Posts Tagged ‘Giles Cadle’

Bluebeard’s Castle, and Rite of Spring, ENO, London Coliseum, November 2009

7 November, 2009

DukeBRite-small

This was the first night of a double bill, in which the main item was Bartok’s one-act opera performed by the English National Opera.

Bluebeard’s Castle is an extraordinarily dark work for two singers: Bluebeard and his new wife Judith. I thought this production by Daniel Kramer, with designs by Giles Cadle and lighting by Peter Mumford, worked very well, amply showing the light, the darkness and the blood. The castle has seven locked doors and Judith demands they be opened. When the fifth door was opened, out poured nine children, neatly arranged in increasing sizes, and behind the seventh door were the three former wives, each mother to three children. This production suggests that the wives were sadistically abused by Bluebeard, and just as he is about to do the same with his fourth wife, the opera ends. It’s intense and disturbing, and from the orchestra pit, Edward Gardner gave the music great power and lyricism. Clive Bayley sang an autistic and threatening Bluebeard, with Michaela Martens as a powerful Judith. This production was well worth the price of the ticket, and I only wish it had been followed by something more worthy.
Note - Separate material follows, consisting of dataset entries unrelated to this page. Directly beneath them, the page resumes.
Simulation summary

Formula & Space group & System & Functional & Remark & Result \\
\hline
polar orthorhombic hafnium oxide & Pca2$_{1}$, no. 29 & $\mathrm{Ta_{Hf}}$, total spin moment of 0 μB in the -3 charge state and 1 μB in the -4 charge state & HISS + one-dimensional multiphonon theory with HSE06 coupling & the repulsion is overstated; such values missed their lab check badly, and real capture can be far faster & direct multiphonon electron capture cross-section at 300 K, charge state -3 6.8e-20 cm² \\
4H-silicon carbide & P6$_{3}$mc, no. 186 & ($\mathrm{H_{i}}$–$\mathrm{N_{C}}$) defect complex, quasi-cubic C site, spin moment 1 μB in charge state +1 and 0 μB in charge state 0 & HISS + one-dimensional multiphonon theory with HSE06 coupling & one charge is never the lowest (negative U); such values missed their lab check badly, and real capture can be far faster & σ$_{p}$ (direct multiphonon, 300 K, q = 0) 5.5e-15 cm² \\
monoclinic gallium oxide & - & ($\mathrm{H_{i}}$–$\mathrm{V_{O}}$) defect complex, O site with Ga coordination number 3 and average bond distance 1.91 Å, supercell moment 1 μB for charge +2, 0 μB for charge +1, metastable atomic arrangement for charge +1 & HISS + one-dimensional multiphonon theory with HSE06 coupling & one charge is never the lowest (negative U); the pair isn't bound at some charges; near or past the s-wave limit, so it only shows fast capture; such values missed their lab check badly, and real capture can be far faster & direct multiphonon electron capture cross-section at 300 K, charge state +2 4.3e-15 cm² \\
InGaZnO4 & P2/m & vacancy of O, with its cations ordered, on the O site with 3 In + 1 Zn neighbours at a mean 2.12 Å, net spin 1 μB at charge +1 and 0 μB at charge 0, in a metastable form at charge 0 & r2SCAN + one-dimensional multiphonon theory with HSE06 coupling & one charge is never the lowest (negative U); one vibration describes it poorly; from an extrapolated curve; depends on where the coupling is taken; such values missed their lab check badly, and real capture can be far faster & σ$_{p}$ (direct multiphonon, 300 K, q = 0) 1.5e-18 cm² \\
diamond cubic Si & Fd-3m & interstitial W, net spin 1 μB at charge +1 and 0 μB at charge 0 & r2SCAN + one-dimensional multiphonon theory with HSE06 coupling & the carrier changes its orbital on the way; from an extrapolated curve; other routes probably dominate; such values missed their lab check badly, and real capture can be far faster & σ$_{p}$ (direct multiphonon, 300 K, q = 0) 2.6e-15 cm² \\
wurtzite gallium nitride & P6$_{3}$mc, no. 186 & ($\mathrm{V_{N}}$–$\mathrm{Si_{Ga}}$) defect complex, total magnetic moment 1 μB for q = +3 and 0 μB for q = +2, metastable configuration at q = +3 & HISS + one-dimensional multiphonon theory with HSE06 coupling & one charge is never the lowest (negative U); the pair isn't bound at some charges; the repulsion is overstated; depends on where the coupling is taken; such values missed their lab check badly, and real capture can be far faster & σ$_{p}$ (direct multiphonon, 300 K, q = +2) 1.8e-21 cm² \\
beta-silicon nitride & P6$_{3}$/m, no. 176 & $\mathrm{S_{N}}$, N site with Si coordination number 3 and average bond distance 1.74 Å, supercell moment 1 μB for charge -2, 0 μB for charge -3, metastable atomic arrangement for charge -3 & r2SCAN + one-dimensional multiphonon theory with HSE06 coupling & it has rearranged away from the named sites; one charge is never the lowest (negative U); other routes probably dominate; the repulsion is overstated; such values missed their lab check badly, and real capture can be far faster & direct multiphonon electron capture cross-section at 300 K, charge state -2 1e-24 cm² \\
alpha-alumina & R$\bar{3}$c, no. 167 & $\mathrm{Ir_{Al}}$, total spin moment of 1 μB in the +1 charge state and 0 μB in the 0 charge state & r2SCAN + one-dimensional multiphonon theory with HSE06 coupling & such values missed their lab check badly, and real capture can be far faster & σ$_{p}$ (direct multiphonon, 300 K, q = 0) 2e-17 cm² \\
α-quartz silica & P3$_{2}$21, no. 154 & $\mathrm{Ag_{i}}$, total magnetic moment 1 μB for q = 0 and 0 μB for q = -1, metastable configuration at q = 0 & r2SCAN + one-dimensional multiphonon theory with HSE06 coupling & one charge is never the lowest (negative U); from an extrapolated curve; other routes probably dominate; such values missed their lab check badly, and real capture can be far faster & σ$_{p}$ (direct multiphonon, 300 K, q = -1) 1.1e-21 cm² \\
cubic gallium phosphide & - & ($\mathrm{Zn_{Ga}}$–$\mathrm{O_{P}}$) defect complex, total spin moment of 0 μB in the 0 charge state and 1 μB in the -1 charge state & r2SCAN + one-dimensional multiphonon theory with HSE06 coupling & one charge is never the lowest (negative U); one vibration describes it poorly; from an extrapolated curve; such values missed their lab check badly, and real capture can be far faster & direct multiphonon electron capture cross-section at 300 K, charge state 0 1.4e-14 cm² \\
bixbyite indium oxide & Ia$\bar{3}$, no. 206 & $\mathrm{Li_{In}}$, In site surrounded by 6 O atoms averaging 2.19 Å away, m$_{tot}$(q = -1) = 1 μB, m$_{tot}$(q = -2) = 0 μB & HISS + one-dimensional multiphonon theory with HSE06 coupling & one charge is never the lowest (negative U); the host also self-traps holes; from an extrapolated curve; near or past the s-wave limit, so it only shows fast capture; such values missed their lab check badly, and real capture can be far faster & σ$_{p}$ (direct multiphonon, 300 K, q = -2) 3.9e-14 cm² \\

Stravinsky’s Rite of Spring was given a tremendous rhythmic intensity by Edward Gardner, and in some ways the music complemented Bartok rather well. Unfortunately the dance-work accompanying the music — a co-production with the Fabulous Beast Dance Theatre, directed by Michael Keegan-Dolan — was a disappointment. A young man is killed, three women are drugged and gang raped by men dressed in animal heads, who later strip naked and put on women’s dresses. I liked the March Hare heads for the three women — the ones who drank the drugged tea — and the juxtaposition of March Hares and tea reminded me of Lewis Carroll’s Alice, but overall I found the interpretation unnecessarily crude. I prefer to see the performers dancing, rather than writhing horizontally on stage, because I find that more abstract choreography carries more power.